This is the Fourier Series representation for a periodic function with period 2p, given in my lecture note.
$\dfrac{a_0}{2} + \sum_{n=1}^{\infty}(a_n cos(\dfrac{n\pi t}{p})+b_nsin(\dfrac{n\pi t}{p}))$
with the coefficients
$a_0 = \dfrac{1}{p} \int_c^{c+2p} f(t) dt$
$a_n = \dfrac{1}{p} \int_c^{c+2p} f(t) cos(\dfrac{n\pi t}{p})dt$
$b_n = \dfrac{1}{p} \int_c^{c+2p} f(t) sin(\dfrac{n\pi t}{p})dt$
From my understding, if the given function is even, there will be only $cosine$ term in the series, thus $b_n = 0$. But if the function is odd, there will only be $sine$ term in the series which means $a_0$ and $a_n$ are $0$.
By applying the above method, I can only find just the necessary coefficients and avoid finding all unless the function is neither odd nor even.

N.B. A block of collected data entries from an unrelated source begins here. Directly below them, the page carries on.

Relaxed structures: GeSi5

Films of GeSi5 with (001) faces were cut to different thicknesses. Hydrogen caps every broken bond. The in-plane lattice was held at the bulk's, and all atoms relaxed.

GeSi5 (P2/c), relaxed in PBEsol (GPAW):
{"group": "P2/c", "cell": {"a": 5.478, "b": 5.478, "c": 8.66, "beta": 108.44}, "sites": [["Ge", "2f", 0.5, 0.1231, 0.75], ["Si", "2e", 0, 0.3733, 0.25], ["Si", "4g", 0.1623, 0.1288, 0.0812], ["Si", "4g", 0.3306, 0.3787, 0.9174]]}

GeSi5 (P2/c), relaxed in LDA (our DFT code):
{"group": "P2/c", "cell": {"a": 5.433, "b": 5.433, "c": 8.589, "beta": 108.44}, "sites": [["Ge", "2f", 0.5, 0.1234, 0.75], ["Si", "2e", 0, 0.3736, 0.25], ["Si", "4g", 0.163, 0.1282, 0.0815], ["Si", "4g", 0.331, 0.3781, 0.9173]]}

The (001) surface of GeSi5 (P2/c), 4.1 Å film, hydrogen-capped, relaxed in PBEsol (GPAW):
14
Lattice="5.478 0 0 0 5.4779 0 0 0 17.4449" pbc="T T F"
H 1.914 2.6 6.043
H 4.609 5.297 6.04
H 3.374 1.15 7.273
H 0.598 3.852 7.27
Si 2.342 2.247 7.438
Si 5.044 4.949 7.435
Ge 0.685 1.133 8.722
Si 3.424 3.871 8.722
Si 4.506 2.247 10.007
Si 1.804 4.949 10.01
H 3.474 1.15 10.171
H 0.772 3.852 10.175
H 4.935 2.6 11.402
H 2.239 5.297 11.405

The (001) surface of GeSi5 (P2/c), 4.1 Å film, hydrogen-capped, relaxed in LDA (our DFT code):
14
Lattice="5.4332 0 0 0 5.433 0 0 0 17.4449" pbc="T T F"
H 1.892 2.573 6.062
H 4.577 5.262 6.059
H 3.35 1.131 7.298
H 0.605 3.82 7.292
Si 5.008 4.914 7.448
Si 2.321 2.226 7.452
Ge 0.679 1.127 8.722
Si 3.396 3.843 8.722
Si 4.471 2.226 9.993
Si 1.784 4.914 9.997
H 3.442 1.131 10.147
H 0.754 3.82 10.153
H 4.9 2.573 11.383
H 2.215 5.262 11.386

The (001) surface of GeSi5 (P2/c), 4.1 Å film, hydrogen-capped, relaxed in r2SCAN (our DFT code):
14
Lattice="5.477 0 0 0 5.477 0 0 0 17.4449" pbc="T T F"
H 1.881 2.607 6.064
H 4.584 5.314 6.061
H 3.333 1.165 7.227
H 0.559 3.869 7.221
Si 2.318 2.231 7.431
Si 5.024 4.938 7.428
Ge 0.685 1.099 8.722
Si 3.423 3.837 8.722
Si 4.529 2.231 10.014
Si 1.822 4.938 10.017
H 3.514 1.165 10.218
H 0.811 3.869 10.224
H 4.966 2.607 11.381
H 2.263 5.314 11.384

The (001) surface of GeSi5 (P2/c), 12.3 Å film, hydrogen-capped, relaxed in PBEsol (GPAW):
26
Lattice="5.478 0 0 0 5.4779 0 0 0 25.6456" pbc="T T F"
H 1.938 2.448 6.046
H 4.582 5.127 6.027
H 0.583 3.671 7.235
H 3.382 0.982 7.278
Si 2.317 2.046 7.444
Si 4.999 4.734 7.416
Ge 0.641 0.916 8.704
Si 3.395 3.667 8.738
Si 4.752 2.301 10.099
Si 2.033 5.013 10.099
Si 3.409 0.902 11.439
Si 0.708 3.602 11.446
Si 2.055 2.243 12.823
Ge 4.794 4.993 12.823
Si 0.701 0.902 14.207
Si 3.402 3.602 14.199
Si 4.836 2.301 15.546
Si 2.077 5.013 15.547
Ge 3.469 0.916 16.941
Si 0.715 3.667 16.908
Si 1.792 2.046 18.202
Si 4.589 4.734 18.229
H 0.728 0.982 18.368
H 3.527 3.671 18.411
H 2.171 2.448 19.6
H 5.006 5.127 19.618

The (001) surface of GeSi5 (P2/c), 12.3 Å film, hydrogen-capped, relaxed in LDA (our DFT code):
26
Lattice="5.4332 0 0 0 5.433 0 0 0 25.6456" pbc="T T F"
H 1.91 2.422 6.098
H 4.554 5.098 6.082
H 3.355 0.962 7.329
H 0.592 3.641 7.29
Si 2.294 2.024 7.49
Si 4.964 4.701 7.466
Ge 0.636 0.91 8.743
Si 3.366 3.637 8.769
Si 4.714 2.282 10.12
Si 2.015 4.975 10.121
Si 3.384 0.893 11.453
Si 0.699 3.577 11.459
Si 2.038 2.226 12.823
Ge 4.755 4.953 12.823
Si 0.692 0.893 14.193
Si 3.377 3.577 14.187
Si 4.795 2.282 15.526
Si 2.061 4.975 15.525
Ge 3.439 0.91 16.903
Si 0.71 3.637 16.877
Si 1.782 2.024 18.156
Si 4.545 4.701 18.179
H 0.721 0.962 18.316
H 3.484 3.641 18.356
H 2.166 2.422 19.547
H 4.955 5.098 19.563

The (001) surface of GeSi5 (P2/c), 12.3 Å film, hydrogen-capped, relaxed in r2SCAN (our DFT code):
26
Lattice="5.477 0 0 0 5.477 0 0 0 25.6456" pbc="T T F"
H 1.904 2.461 6.065
H 4.561 5.148 6.051
H 3.344 1.009 7.229
H 0.546 3.697 7.191
Si 2.3 2.046 7.435
Si 4.988 4.74 7.413
Ge 0.65 0.899 8.705
Si 3.4 3.649 8.736
Si 4.759 2.281 10.097
Si 2.039 4.997 10.098
Si 3.409 0.89 11.442
Si 0.703 3.596 11.447
Si 2.054 2.237 12.823
Ge 4.793 4.984 12.823
Si 0.7 0.89 14.204
Si 3.406 3.596 14.198
Si 4.827 2.281 15.548
Si 2.07 4.997 15.547
Ge 3.459 0.899 16.941
Si 0.709 3.649 16.91
Si 1.809 2.046 18.21
Si 4.598 4.74 18.233
H 0.764 1.009 18.417
H 3.563 3.697 18.454
H 2.205 2.461 19.58
H 5.025 5.148 19.595

The (001) surface of GeSi5 (P2/c), 16.4 Å film, hydrogen-capped, relaxed in PBEsol (GPAW) (doubtful: the cell's symmetry or starting geometry may have kept it from a lower structure):
32
Lattice="5.478 0 0 0 5.4779 0 0 0 29.746" pbc="T T F"
H 5.443 3.799 6.43
H 3.792 5.457 6.439
H 3.047 1.407 6.455
H 1.39 3.056 6.479
Si 2.141 2.141 7.384
Si 4.704 4.709 7.351
Ge 0.681 0.674 8.612
Si 3.435 3.431 8.824
Si 4.818 2.037 10.095
Si 2.037 4.808 10.099
Si 3.408 0.707 11.433
Si 0.706 3.403 11.447
Si 2.069 2.057 12.822
Ge 4.78 4.789 12.819
Si 0.707 0.699 14.19
Si 3.402 3.408 14.212
Si 4.816 2.07 15.534
Si 2.033 4.779 15.556
Ge 3.439 0.689 16.927
Si 0.671 3.421 16.924
Si 2.035 2.075 18.299
Si 4.81 4.771 18.313
Si 0.703 0.67 19.647
Si 3.4 3.44 19.651
Si 4.783 2.047 20.922
Ge 2.059 4.804 21.134
Si 3.514 0.769 22.395
Si 0.599 3.337 22.362
H 4.426 0.021 23.307
H 2.775 1.679 23.316
H 1.35 2.422 23.267
H 5.171 4.071 23.291

The (001) surface of GeSi5 (P2/c), 16.4 Å film, hydrogen-capped, relaxed in LDA (our DFT code) (doubtful: the cell's symmetry or starting geometry may have kept it from a lower structure):
32
Lattice="5.4332 0 0 0 5.433 0 0 0 29.746" pbc="T T F"
H 3.023 1.397 6.522
H 1.371 3.043 6.549
H 5.397 3.766 6.501
H 3.749 5.422 6.517
Si 2.117 2.126 7.446
Si 4.664 4.677 7.417
Ge 0.675 0.672 8.662
Si 3.404 3.404 8.875
Si 4.78 2.019 10.132
Si 2.017 4.774 10.136
Si 3.382 0.699 11.464
Si 0.696 3.379 11.476
Si 2.051 2.043 12.838
Ge 4.74 4.748 12.836
Si 0.699 0.69 14.192
Si 3.376 3.384 14.217
Si 4.775 2.049 15.529
Si 2.019 4.743 15.554
Ge 3.411 0.685 16.91
Si 0.666 3.39 16.908
Si 2.022 2.054 18.27
Si 4.769 4.734 18.282
Si 0.701 0.659 19.609
Si 3.371 3.414 19.614
Si 4.747 2.029 20.871
Ge 2.042 4.761 21.084
Si 3.487 0.756 22.328
Si 0.6 3.307 22.3
H 4.402 0.011 23.229
H 2.754 1.667 23.245
H 1.347 2.39 23.197
H 5.128 4.036 23.224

So, basically, what I understood was, if the function is odd, then it can be represented by the Fourier Sine Series and Cosine Series if it is even (correct me if i am wrong).
Everything was clear until I came across this following definition for Odd function:
If $f(t)$ is an odd function defined on the inverval $-p\leq t\leq p$ with a period of 2p then
$f(t) = \sum_{n=1}^{\infty}b_n sin(\dfrac{n\pi t}{p})$
with coefficient of
$b_n = \dfrac{2}{p}\int_0^p f(t) sin(\dfrac{n\pi t}{p})dt$
Looks like it is only integrating from 0 to p (half of period) and multiply by 2 which result in having $\dfrac{2}{p}$ instead of $\dfrac{1}{p}$ like the previous definition.
But I don't think we can simply multiply by 2 after integrating from 0 to p as the area of positive region times 2 is not equal to the area of positive region plus area of negative region.
Now I am confused between whether to use $\dfrac{1}{p}$ or $\dfrac{2}{p}$ while finding coefficients.If both are correct then when do i use the each of them?